I’m unfortunately ill and busy at work (Brisbane flu cases up 50%), which has combined into an unpleasant malaise meaning I skipped a post yesterday. But that’s the past, right? Let’s pretend that never happened.
Here is a good link for your edification. It’s Charles Stross talking about writing a novel using Scrivener.
People generally love Scrivener. Although I own a copy and use it for structuring short fiction, I don’t particularly love it. It’s basically a bag of tools and notebooks, and you can do anything you want. I prefer some more structure and less options, but that’s just a personal preference. I tried to structure all my characters for a novel manuscript in a meaningful way (I’m a programmer, so I love meta data), but Scrivener just didn’t do it the way I wanted. Yes, I’m sure there’s a secret way that approximates my needs, but in general, Scrivener chooses to give you the tools to manage stuff however you like.
Also, it’s a terrible Word Processor (note: it’s not a Word Processor, so that’s hardly Scrivener’s fault). I always paste the entire contents into Word when I’ve finished and do my final formatting.
Stross’s article introduces the product thus:
Some of you probably know about Scrivener, the writer’s tool from Literature and Latte. (If you don’t, the short explanation is that it isn’t a word processor, it’s an integrated development environment for books.

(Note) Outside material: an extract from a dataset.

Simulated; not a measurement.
{"formula": "Fr2PdP", "space_group": "Amm2", "property": "band gap", "method": {"name": "HSE06, without phonons or spin–orbit coupling", "program": "dft", "known_error": "In our tests HSE06 closed several narrow gaps, of up to 0.3 eV, and an optical one of 0.75 eV. A zero can also be false where the real crystal has a lower symmetry."}, "notes": ["The remaining notes are on the crystal's structure and ground state.", "Nearly all the compounds of Fr from which the hull is built are copies of like elements' compounds, so a missing competing phase is likelier than usual."], "caution": "The crystal's structure or ground state is in some doubt; see the notes after the results.", "values": {"band_gap_eV": 0.0, "sizes_of_the_largest_moments_within_atomic_spheres_μB": {"Pd": 0.24, "P": 0.2}}, "structure": {"cell": {"a": 6.876, "b": 11.159, "c": 7.426}, "sites": [["Fr", "4d", 0, 0.1691, 0], ["Fr", "4e", 0.5, 0.1743, 0.3165], ["Pd", "4c", 0.2909, 0, 0.6596], ["P", "2a", 0, 0, 0.5142], ["P", "2b", 0.5, 0, 0.9019]], "relaxed_in": "r²SCAN+rVV10", "starting_structure": "a guess, made by putting other elements into another crystal's structure, with its cell estimated from like compounds, by learned potentials and a fit to DFT's volumes"}, "ground_state": {"method": "r²SCAN+rVV10", "program": "dft", "energy_above_hull_meV_per_atom": 13, "band_gap_eV": 0.0, "band_gap_with_spin_orbit_eV": 0.0, "magnetic_order": "antiferromagnetic"}, "notes_on_the_results": {"notes": ["The remaining notes are on the crystal's structure and ground state.", "DFT often gives a metal weak moments that the real one lacks, so this one's may not be real."]}, "run_times": {"this_property": ["HSE06 single point with band energies (16 atoms, 8 k-points, bands at 4 k-points, spin-polarised): 58 s on 32 vCPUs (Intel Xeon)."]}}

It’s cross-platform (although initially developed for Mac OS X —versions for Windows and Linux are available, and it’s being ported to iOS and Android), modestly priced, and has more features than you can wave a bundle of sticks at, mostly oriented around managing, tagging, editing, and reorganizing collections of information including rich text files.)
His review of his own novel writing experience is thorough, listing pros and cons as it relates to his workflow, and worth reading if you are in the market for writing software or even if you already own Scrivener.